I wanted to highlight the near perfect Elliott Wave structure that formed intraday on SDS (S&P 500 UltraShort), including a focus on trading opportunities and set-ups within the developing wave structure.

(Click for larger image)
First and second waves are notoriously difficult to predict or trade, but once you know what you’re looking for and how to recognize a powerful Third Wave, a few excellent trading opportunities open up that you miss if you’re not applying some sort of Elliott Wave analysis, even intraday.
Notice the “Third Wave” on this chart and how it subdivides - in my opinion, third waves hold the key to real-time analysis and trading with the Elliott Wave principle.
If you do recognize that a third wave is underway, you can trade that structure, though two specific opportunities arise if you correctly identify the developing structure.
First, you can (in this case) Sell-Short on the “A-B-C” three-wave pullback that comprises Wave 4.
Second, you can buy (trade aggressively counter-trend) if you recognize a full, 5-wave structure has completed.
Both of these ‘trades’ have excellent risk-reward (tight stop relative to the target if the wave structure plays out as you expect), meaning they have edge from the monetary standpoint.
You don’t have to be an Elliott Wave purist to recognize these opportunities and use them as confirmation to the analysis you’re already using. Maybe your stochastic showed an overbought reading at the A-B-C peak of Wave 4. Maybe we pulled back into key resistance you identified (Fibonacci and Elliott Wave work well together).
No, Elliott Wave is not perfect, and no, you won’t win on every trade, but no indicator or trading system can give you that. To me, getting the ‘main idea’ is more important than absolute precision in your wave-count. Do the best you can with the data you have and don’t get discouraged.

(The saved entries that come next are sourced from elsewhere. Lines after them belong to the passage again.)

## Ba4CoNbO8 [Cmmm]
DFT-HSE06 results
computed least direct gap: 3.15 eV

## La12Ag5In [Immm]
DFT-r2SCAN results
mean Bader basin volume (La): 31.4 Å³
mean Bader basin volume (Ag): 31.5 Å³
mean Bader basin volume (In): 43.3 Å³

## C7H14O6P2 [C2/c]
r2SCAN+rVV10 results
mean Bader basin volume (C): 8.9 Å³
mean Bader basin volume (H): 6.2 Å³
mean Bader basin volume (P): 3.6 Å³
mean Bader basin volume (O): 16.1 Å³

## Li5CrBr2Cl6 [Cmmm]
r2SCAN+U results
quadrupole coupling size (Br): 147 MHz
highest NQR line (Br): 73.7 MHz

## NaBaAsO4 [P3m1]
DFT-r2SCAN results
distance to the next valence band: 0.29 eV

## CaAg3Zn2 [P63/mmc]
DFT-r2SCAN results
electrons per atom (filled shells, Ag 4d): 9.9
band centre from the Fermi level (filled shells, Ag 4d): -5.13 eV
electrons per atom (filled shells, Zn 3d): 10
band centre from the Fermi level (filled shells, Zn 3d): -7.55 eV

## Cd(HSO4)2 [P21/c]
r2SCAN+rVV10 results
field gradient Vzz (Cd): 3.40 ×10²¹ V/m²
field gradient's asymmetry (Cd): 0.65

## ScZrMnCo3 [R3m]
DFT-r2SCAN results
shear modulus: 53.0 GPa
Young's modulus: 140 GPa
Poisson ratio: 0.32
density: 7.15 g/cm³
hydrostatic bulk modulus: 131 GPa
universal anisotropy index: 1.2

## Ba2HoCu3O7 [Pmmm]
DFT-r2SCAN results
largest spin moment within a sphere without 4f moments: 0.43 μB

## C8H13CuN5O7 [P-1]
r2SCAN+rVV10 results
electron density of states mass: 15 m_e
effective density of conduction states at 300 K: 1.4e+21 per cm³
distance to the next conduction band of its spin: 0.00 eV
distance to the conduction bottom of the other spin: 1.56 eV
hole mass: 40 m_e
hole density of states mass: 11 m_e

## Ba2AgSe3 [Cmcm]
r2SCAN+rVV10 results
formation energy: -1.5 eV/atom

## Cs3Y2PuSe6 [C2/m]
r2SCAN+rVV10 results
sizes of spin moments (with spin-orbit coupling, Pu): 4.65 μB
net spin moment (with spin-orbit coupling): 4.86 μB per formula unit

For me, it’s a compliment to all the analysis and trading I already do, and I might use higher leverage if I feel I’m identifying an Elliott Wave structure in real-time (provided a trade sets up according to my parameters). Often, Waves 2 or 4 (which form “ABCs”) will correspond with a bull or bear flag. Sometimes Wave 2 retraces to form the “Cradle Trade.”
In the end, we’re looking to assess the probabilities of the next likely price swing, and then position ourselves with a stop-loss that is smaller than our profit target, and using money management to make sure that if we take an expected loss, then it won’t damage our portfolio.
I’ve been using Elliott Wave in some capacity for just over a year now (thanks to the Chartered Market Technician coursework - I was very, very skeptical it had any value before that) and I have found it compliments my trading and analysis very well. It’s just one more tool in an ever-increasing personal toolbox of methods and strategies - I hope you can find benefit in it as well.